Chemical Archeology (see Christoph’s comment) is the process of extracting chemical information from old journal articles. Some time ago, Peter Corbett from the group of Peter Murray-Rust visited the CUBIC to talk to us about Oscar3 which can do just that. That day, we already hooked OPSIN into Bioclipse .

Oscar3, however, is capable of more than the name2structure of OPSIN (see also 10.1039/b411033a; it can take a plain text file with an experimental section with details on the synthesis of small organic compounds, and analyze the chemistry in that. This functionality has been available as an RSC authoring tool for some time now (see also 10.1039/b411699m). Unfortunately, what publisher put online (PDF and HTML) is much more difficult to process with Oscar3: those formats are often optimized for display, not for machine processing. The HTML can be cleaned up, but there is no general approach.

Christoph Steinbeck is going to present at the upcoming ACS meeting the use of Oscar3 for extraction of NMR spectra from old journal article, in preperation for submission to the NMRShiftDB.org (see the abstract of CINF 101).

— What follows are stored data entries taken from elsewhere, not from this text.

{"compound": "Tc", "space_group": "Fm-3m", "method": "rev-vdW-DF2", "C44 [GPa]": 175.2, "Poisson's ratio (Voigt–Reuss–Hill average)": 0.299, "longitudinal sound speed in the polycrystalline material [km/s]": 6.654, "isotropic aggregate VS [km/s]": 3.564, "Debye temperature from elastic constants [K]": 487.4, "lab value": "Tc (A3, P63/mmc): Debye temperature 411 K; Tc (hcp, P63/mmc): Poisson's ratio 0.309 (polycrystal, 298 K), longitudinal speed of sound 6220 m/s (polycrystal, 298 K), transverse speed of sound 3270 m/s (polycrystal, 298 K)"}
{"compound": "trigonal C₂MoV", "space_group": "P-3m1, no. 164", "method": "PET-OMAD-S (machine-learned potential)", "C44 [GPa]": 233.8, "Poisson's ratio (Voigt–Reuss–Hill average)": 0.223, "longitudinal sound speed in the polycrystalline material [km/s]": 9.069, "isotropic aggregate VS [km/s]": 5.418, "Debye temperature from elastic constants [K]": 839.8}
{"compound": "tetragonal AgSe₂Tl", "space_group": "I-42d, no. 122", "method": "PET-OMAD-S (machine-learned potential)", "C44 [GPa]": 20.83, "Poisson's ratio (Voigt–Reuss–Hill average)": 0.366, "longitudinal sound speed in the polycrystalline material [km/s]": 3.112, "isotropic aggregate VS [km/s]": 1.431, "Debye temperature from elastic constants [K]": 157.3}
{"compound": "hexagonal GeLiSc", "space_group": "P6₃mc, no. 186", "method": "SevenNet-l3i5 (machine-learned potential)", "remark": "doubtful", "C44 [GPa]": 44.87, "Poisson's ratio (Voigt–Reuss–Hill average)": 0.241, "longitudinal sound speed in the polycrystalline material [km/s]": 5.403, "isotropic aggregate VS [km/s]": 3.154, "Debye temperature from elastic constants [K]": 405.2}
{"compound": "CaAl2C2", "space_group": "P-3m1", "method": "SevenNet-l3i5 (machine-learned potential)", "C44 [GPa]": 74.72, "Poisson's ratio (Voigt–Reuss–Hill average)": 0.197, "longitudinal sound speed in the polycrystalline material [km/s]": 8.970, "isotropic aggregate VS [km/s]": 5.508, "Debye temperature from elastic constants [K]": 765.1}
{"compound": "MgCd2Te3", "space_group": "P3m1", "method": "PET-OMAD-S (machine-learned potential)", "C44 [GPa]": 9.96, "Poisson's ratio (Voigt–Reuss–Hill average)": 0.361, "longitudinal sound speed in the polycrystalline material [km/s]": 3.245, "isotropic aggregate VS [km/s]": 1.515, "Debye temperature from elastic constants [K]": 156.9}
{"compound": "Sn2GeSi", "space_group": "P-4m2", "system": "+2% uniaxial strain along [001]", "method": "GGA-PBEsol", "C44 [GPa]": 39.59, "energy relative to the unstrained structure [meV atom⁻¹]": 2.180, "Poisson's ratio (Voigt–Reuss–Hill average)": 0.251, "longitudinal sound speed in the polycrystalline material [km/s]": 4.401, "isotropic aggregate VS [km/s]": 2.537, "Debye temperature from elastic constants [K]": 276.4}
{"compound": "tetragonal cesium superoxide", "method": "PET-OMAD-S (machine-learned potential)", "C44 [GPa]": 1.39, "Poisson's ratio (Voigt–Reuss–Hill average)": 0.383}
{"compound": "ZnTe", "space_group": "F-43m", "system": "at 1.5 GPa", "method": "GGA-PBEsol", "C44 [GPa]": 33.38, "Poisson's ratio (Voigt–Reuss–Hill average)": 0.313, "longitudinal sound speed in the polycrystalline material [km/s]": 3.919, "isotropic aggregate VS [km/s]": 2.044, "Debye temperature from elastic constants [K]": 226.4, "lab value": "ZnTe (F-43m) at ambient pressure: C44 31.2 GPa (300 K), Poisson's ratio 0.3 (isotropic average of measured elastic constants), longitudinal speed of sound 3.8 km/s (298 K); ZnTe (sphalerite, F-43m) at ambient pressure: Debye temperature 226 K (0 K)"}
{"compound": "cubic thallium hexafluorosilicate (Tl₂SiF₆)", "space_group": "Fm-3m, no. 225", "method": "GGA-PBEsol", "C44 [GPa]": 5.98, "Poisson's ratio (Voigt–Reuss–Hill average)": 0.384, "longitudinal sound speed in the polycrystalline material [km/s]": 2.316, "isotropic aggregate VS [km/s]": 1.004, "Debye temperature from elastic constants [K]": 132.7}
{"compound": "hcp yttrium", "system": "at 4 GPa", "method": "PET-OMAD-S (machine-learned potential)", "C44 [GPa]": 22.58, "Poisson's ratio (Voigt–Reuss–Hill average)": 0.295, "longitudinal sound speed in the polycrystalline material [km/s]": 3.839, "isotropic aggregate VS [km/s]": 2.071, "Debye temperature from elastic constants [K]": 225.6, "lab value": "Y (P63/mmc) at ambient pressure: C44 24.3 GPa (single crystal), longitudinal speed of sound 4.3 km/s, Debye temperature 248 K (calorimetric); Y (α, P63/mmc) at ambient pressure: Poisson's ratio 0.27, transverse speed of sound 2420 m/s"}
{"compound": "hexagonal rhodium monotelluride (RhTe)", "space_group": "P6₃/mmc, no. 194", "method": "PET-OMAD-S (machine-learned potential)", "C44 [GPa]": 35.71, "Poisson's ratio (Voigt–Reuss–Hill average)": 0.375, "longitudinal sound speed in the polycrystalline material [km/s]": 4.345, "isotropic aggregate VS [km/s]": 1.944, "Debye temperature from elastic constants [K]": 241.8}
{"compound": "AgCuAl", "space_group": "F-43m", "method": "r²SCAN", "C44 [GPa]": 7.54, "Drude ħω_p (rms average over x, y and z) [eV]": 9.317, "directionally averaged resistivity–mean free path product [10⁻¹⁶ Ω m²]": 7.050, "Poisson's ratio (Voigt–Reuss–Hill average)": 0.455, "longitudinal sound speed in the polycrystalline material [km/s]": 4.076, "isotropic aggregate VS [km/s]": 1.177}
{"compound": "fcc gold", "method": "GGA-PBEsol", "C44 [GPa]": 35.86, "Poisson's ratio (Voigt–Reuss–Hill average)": 0.434, "longitudinal sound speed in the polycrystalline material [km/s]": 3.293, "isotropic aggregate VS [km/s]": 1.123, "Debye temperature from elastic constants [K]": 148.0, "lab value": "C44 42 GPa (fcc), Poisson's ratio 0.42 (fcc, as drawn), longitudinal speed of sound 3.2 km/s, transverse speed of sound 1200 m/s, or 1.2 km/s (293 K, hard drawn), Debye temperature 175 K (from electrical resistivity)"}
{"compound": "scheelite-type BaMoO4", "space_group": "I41/a", "method": "GGA-PBEsol", "C44 [GPa]": 27.90, "Poisson's ratio (Voigt–Reuss–Hill average)": 0.325, "longitudinal sound speed in the polycrystalline material [km/s]": 4.390, "isotropic aggregate VS [km/s]": 2.237, "Debye temperature from elastic constants [K]": 294.1, "lab value": "Debye temperature 295 K (calorimetric, relaxation calorimetry at very low temperatures)"}
{"compound": "L12 ScPd3", "space_group": "Pm-3m", "method": "GGA-PBEsol", "C44 [GPa]": 96.87, "Poisson's ratio (Voigt–Reuss–Hill average)": 0.315, "longitudinal sound speed in the polycrystalline material [km/s]": 5.173, "isotropic aggregate VS [km/s]": 2.689, "Debye temperature from elastic constants [K]": 360.6}
{"compound": "hexagonal MoN₄Nb₂Zr", "space_group": "P-6m2, no. 187", "method": "PET-OMAD-S (machine-learned potential)", "C44 [GPa]": 156.6, "Poisson's ratio (Voigt–Reuss–Hill average)": 0.279, "longitudinal sound speed in the polycrystalline material [km/s]": 7.591, "isotropic aggregate VS [km/s]": 4.200, "Debye temperature from elastic constants [K]": 635.0}
{"compound": "tetragonal Al₄As₃Sb", "space_group": "I-42m, no. 121", "method": "GFN1-xTB (tight binding)", "C44 [GPa]": 32.69, "Poisson's ratio (Voigt–Reuss–Hill average)": 0.340, "Vickers hardness HV from an empirical formula [GPa]": 3.713, "longitudinal sound speed in the polycrystalline material [km/s]": 4.924, "isotropic aggregate VS [km/s]": 2.425, "Debye temperature from elastic constants [K]": 286.9}
{"compound": "HgCdS2", "space_group": "P3m1", "method": "Stillinger-Weber (force field)", "C44 [GPa]": 29.37, "Poisson's ratio (Voigt–Reuss–Hill average)": 0.286, "longitudinal sound speed in the polycrystalline material [km/s]": 4.149, "isotropic aggregate VS [km/s]": 2.273, "Debye temperature from elastic constants [K]": 258.1}
{"compound": "trigonal BaP₂Pb₂", "space_group": "P-3m1, no. 164", "method": "DFT-LDA", "C44 [GPa]": 25.18, "Poisson's ratio (Voigt–Reuss–Hill average)": 0.409}
{"compound": "rhombohedral zinc metasilicate (ZnSiO₃)", "space_group": "R-3c, no. 167", "method": "MACE-MPA-0 (machine-learned potential)", "C44 [GPa]": 24.59, "Poisson's ratio (Voigt–Reuss–Hill average)": 0.345, "longitudinal sound speed in the polycrystalline material [km/s]": 6.089, "isotropic aggregate VS [km/s]": 2.959, "Debye temperature from elastic constants [K]": 442.1}
{"compound": "fcc silver", "method": "GGA-PBE", "C44 [GPa]": 41.99, "Drude ħω_p (rms average over x, y and z) [eV]": 8.975, "directionally averaged resistivity–mean free path product [10⁻¹⁶ Ω m²]": 8.682, "Poisson's ratio (Voigt–Reuss–Hill average)": 0.362, "longitudinal sound speed in the polycrystalline material [km/s]": 3.583, "isotropic aggregate VS [km/s]": 1.664, "lab value": "C44 46.1 GPa (fcc, 298 K), plasma energy 9.01 eV (Drude fit by eye to infrared optical constants), Poisson's ratio 0.37 (polycrystal, 295 K), longitudinal speed of sound 3650 m/s (298 K), transverse speed of sound 1.61 km/s (polycrystal, 295 K)"}
{"compound": "B2 HfRu", "space_group": "Pm-3m, no. 221", "method": "GGA-PBEsol", "C44 [GPa]": 84.72, "Poisson's ratio (Voigt–Reuss–Hill average)": 0.292, "longitudinal sound speed in the polycrystalline material [km/s]": 5.017, "isotropic aggregate VS [km/s]": 2.718, "Debye temperature from elastic constants [K]": 355.2}
{"compound": "trigonal Bi₂CaMg₂", "space_group": "P-3m1, no. 164", "system": "at 4 GPa", "method": "PET-OMAD-S (machine-learned potential)", "C44 [GPa]": 32.23, "Poisson's ratio (Voigt–Reuss–Hill average)": 0.278, "longitudinal sound speed in the polycrystalline material [km/s]": 3.750, "isotropic aggregate VS [km/s]": 2.079, "Debye temperature from elastic constants [K]": 230.2}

Since the full Oscar3 was not hooked into Bioclipse yet, I had some work to do. It took me some time to figure out how to properly configure Oscar3, and what additional things I had to do to clean up the HTML used by publishers to get Oscar3 to extract NMR spectra (thanx to PeterC for hints!). I also had to tweak the Oscar3 code itself here and there, but that’s what opensource is about :) (Peter, if you are reading this: I have a number of patches for the Oscar3 code in bc_oscar; let me know if you’re interested in them.)

This is the end result:

Note especially the hierarchy in the resource navigator on the left. The misc folder contains all the chemistry found in the article. But more importantly is that for six molecules it fully detected he experimental section! For 3-(2-Oxocyclooctanyl)-3-phenylpropan-1-al (InChI=1/C17H22O2/c18-13-12-15(14-8-4-3-5-9-14)16-10-6-1-2-7-11-17(16)19/h3-5,8-9,13,15-16H,1-2,6-7,10-12H2) it derived the molecular structure (with OPSIN), and a few spectra: H-NMR, high-resolution MS and IR.

So, if you attend the ACS meeting: make sure to visit Christoph’s CINF 101 presentation!